EXERCISE BRIEF:
State the number of lines in these records holding "unstable". Say nothing more.

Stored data
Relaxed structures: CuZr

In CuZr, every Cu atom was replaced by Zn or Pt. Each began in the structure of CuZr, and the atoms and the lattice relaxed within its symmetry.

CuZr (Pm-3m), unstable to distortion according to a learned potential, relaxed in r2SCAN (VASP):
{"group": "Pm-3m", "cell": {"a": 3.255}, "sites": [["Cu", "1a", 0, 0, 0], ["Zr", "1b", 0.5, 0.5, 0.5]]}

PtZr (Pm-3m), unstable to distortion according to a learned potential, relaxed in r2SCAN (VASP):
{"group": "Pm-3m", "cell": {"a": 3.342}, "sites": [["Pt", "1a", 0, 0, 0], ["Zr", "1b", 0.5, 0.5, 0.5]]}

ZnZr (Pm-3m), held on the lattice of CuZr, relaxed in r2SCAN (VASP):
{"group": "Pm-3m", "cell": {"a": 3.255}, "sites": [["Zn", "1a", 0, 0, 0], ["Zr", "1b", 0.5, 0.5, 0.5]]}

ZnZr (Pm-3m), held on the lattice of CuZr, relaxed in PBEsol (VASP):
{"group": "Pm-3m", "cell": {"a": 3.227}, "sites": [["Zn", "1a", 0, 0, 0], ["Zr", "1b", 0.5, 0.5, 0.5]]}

--

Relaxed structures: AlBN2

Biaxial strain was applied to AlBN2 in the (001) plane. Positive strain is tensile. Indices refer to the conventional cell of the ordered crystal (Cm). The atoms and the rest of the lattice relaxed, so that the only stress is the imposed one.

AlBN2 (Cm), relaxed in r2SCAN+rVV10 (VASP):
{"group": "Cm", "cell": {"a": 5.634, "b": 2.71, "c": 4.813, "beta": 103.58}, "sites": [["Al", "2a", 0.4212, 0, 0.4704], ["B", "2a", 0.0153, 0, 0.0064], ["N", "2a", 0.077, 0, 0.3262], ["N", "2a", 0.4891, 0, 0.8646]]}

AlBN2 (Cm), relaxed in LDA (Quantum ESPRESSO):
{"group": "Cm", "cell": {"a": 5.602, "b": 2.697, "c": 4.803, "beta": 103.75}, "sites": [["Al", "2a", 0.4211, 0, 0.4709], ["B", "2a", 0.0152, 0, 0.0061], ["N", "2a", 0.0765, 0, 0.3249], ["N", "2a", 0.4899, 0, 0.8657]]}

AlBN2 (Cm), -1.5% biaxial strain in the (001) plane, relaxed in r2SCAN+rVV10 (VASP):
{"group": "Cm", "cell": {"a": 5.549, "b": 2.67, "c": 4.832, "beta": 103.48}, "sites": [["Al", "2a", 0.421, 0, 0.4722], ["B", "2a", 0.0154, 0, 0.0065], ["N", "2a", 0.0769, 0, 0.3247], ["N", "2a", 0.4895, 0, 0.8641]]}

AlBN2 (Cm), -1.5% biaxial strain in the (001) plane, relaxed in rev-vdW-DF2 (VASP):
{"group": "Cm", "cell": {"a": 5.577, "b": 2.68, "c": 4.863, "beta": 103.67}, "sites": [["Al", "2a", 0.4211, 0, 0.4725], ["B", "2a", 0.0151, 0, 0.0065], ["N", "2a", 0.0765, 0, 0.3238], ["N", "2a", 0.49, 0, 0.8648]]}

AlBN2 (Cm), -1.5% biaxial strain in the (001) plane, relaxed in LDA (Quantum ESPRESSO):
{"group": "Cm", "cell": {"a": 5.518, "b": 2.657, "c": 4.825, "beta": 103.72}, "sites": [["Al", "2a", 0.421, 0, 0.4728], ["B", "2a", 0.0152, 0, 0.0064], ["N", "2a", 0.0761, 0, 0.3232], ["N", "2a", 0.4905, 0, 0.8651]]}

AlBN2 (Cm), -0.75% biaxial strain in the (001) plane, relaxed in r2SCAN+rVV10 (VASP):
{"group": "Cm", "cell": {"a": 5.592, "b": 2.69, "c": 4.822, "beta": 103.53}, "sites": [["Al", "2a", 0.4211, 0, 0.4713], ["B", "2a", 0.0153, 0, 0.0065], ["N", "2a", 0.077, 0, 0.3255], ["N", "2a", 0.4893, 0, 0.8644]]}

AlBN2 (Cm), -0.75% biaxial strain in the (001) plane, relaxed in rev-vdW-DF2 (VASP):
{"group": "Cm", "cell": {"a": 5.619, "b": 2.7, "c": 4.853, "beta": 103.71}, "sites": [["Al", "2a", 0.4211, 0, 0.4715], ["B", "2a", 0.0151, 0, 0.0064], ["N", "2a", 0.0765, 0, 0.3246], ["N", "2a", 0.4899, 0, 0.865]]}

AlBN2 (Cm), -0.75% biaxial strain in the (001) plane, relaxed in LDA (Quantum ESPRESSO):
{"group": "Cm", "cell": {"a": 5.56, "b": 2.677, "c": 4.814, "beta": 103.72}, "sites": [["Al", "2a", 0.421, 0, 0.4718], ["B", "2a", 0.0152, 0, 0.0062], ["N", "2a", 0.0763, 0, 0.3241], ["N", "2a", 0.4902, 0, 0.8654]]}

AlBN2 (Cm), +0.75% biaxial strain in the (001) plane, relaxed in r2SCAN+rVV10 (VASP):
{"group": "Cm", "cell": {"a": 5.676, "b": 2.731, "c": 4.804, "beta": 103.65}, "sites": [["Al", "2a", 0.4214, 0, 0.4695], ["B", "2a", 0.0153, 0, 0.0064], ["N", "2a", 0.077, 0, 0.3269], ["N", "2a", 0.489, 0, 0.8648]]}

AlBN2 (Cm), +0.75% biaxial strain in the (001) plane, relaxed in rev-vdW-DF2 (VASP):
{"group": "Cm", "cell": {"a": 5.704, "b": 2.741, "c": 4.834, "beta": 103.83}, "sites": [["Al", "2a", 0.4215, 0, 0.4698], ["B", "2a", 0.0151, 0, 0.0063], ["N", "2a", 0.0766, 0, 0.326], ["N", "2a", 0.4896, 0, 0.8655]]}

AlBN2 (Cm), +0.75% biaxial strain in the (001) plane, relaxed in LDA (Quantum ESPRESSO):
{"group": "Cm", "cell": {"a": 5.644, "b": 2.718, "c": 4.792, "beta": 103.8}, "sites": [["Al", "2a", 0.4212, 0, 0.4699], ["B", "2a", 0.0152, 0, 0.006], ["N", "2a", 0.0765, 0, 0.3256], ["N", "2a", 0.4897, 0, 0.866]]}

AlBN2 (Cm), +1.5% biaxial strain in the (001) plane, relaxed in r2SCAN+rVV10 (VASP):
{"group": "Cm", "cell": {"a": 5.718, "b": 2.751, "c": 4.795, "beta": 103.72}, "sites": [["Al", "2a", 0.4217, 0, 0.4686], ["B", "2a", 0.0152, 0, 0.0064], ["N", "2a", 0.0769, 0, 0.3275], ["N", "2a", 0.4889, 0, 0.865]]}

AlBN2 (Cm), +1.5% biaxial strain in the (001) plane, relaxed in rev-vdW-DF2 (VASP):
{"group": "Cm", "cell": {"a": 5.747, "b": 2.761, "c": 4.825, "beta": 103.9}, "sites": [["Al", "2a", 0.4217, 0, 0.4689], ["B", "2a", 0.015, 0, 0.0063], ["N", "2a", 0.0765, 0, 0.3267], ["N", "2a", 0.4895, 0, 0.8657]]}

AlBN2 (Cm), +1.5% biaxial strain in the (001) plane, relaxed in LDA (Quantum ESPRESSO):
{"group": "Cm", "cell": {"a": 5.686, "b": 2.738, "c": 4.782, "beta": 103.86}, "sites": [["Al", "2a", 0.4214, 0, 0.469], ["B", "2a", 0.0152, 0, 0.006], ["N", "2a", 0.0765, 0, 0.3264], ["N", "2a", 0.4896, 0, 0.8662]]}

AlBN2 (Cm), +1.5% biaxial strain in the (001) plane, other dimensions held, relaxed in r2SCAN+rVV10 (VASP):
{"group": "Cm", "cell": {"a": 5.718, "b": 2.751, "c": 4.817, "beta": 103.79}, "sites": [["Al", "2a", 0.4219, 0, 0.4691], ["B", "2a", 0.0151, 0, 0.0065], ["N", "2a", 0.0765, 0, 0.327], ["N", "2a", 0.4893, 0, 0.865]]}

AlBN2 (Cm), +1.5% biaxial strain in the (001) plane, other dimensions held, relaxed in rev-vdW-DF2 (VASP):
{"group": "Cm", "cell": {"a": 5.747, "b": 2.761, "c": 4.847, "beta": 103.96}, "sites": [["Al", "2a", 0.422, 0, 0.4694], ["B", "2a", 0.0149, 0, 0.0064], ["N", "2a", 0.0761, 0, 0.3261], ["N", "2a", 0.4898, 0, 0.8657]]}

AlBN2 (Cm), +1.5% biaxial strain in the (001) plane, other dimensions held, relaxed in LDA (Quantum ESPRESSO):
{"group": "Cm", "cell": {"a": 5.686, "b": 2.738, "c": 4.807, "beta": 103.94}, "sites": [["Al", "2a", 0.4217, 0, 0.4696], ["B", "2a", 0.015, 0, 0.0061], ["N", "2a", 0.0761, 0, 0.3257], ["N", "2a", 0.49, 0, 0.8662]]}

YOUR RESPONSE:
2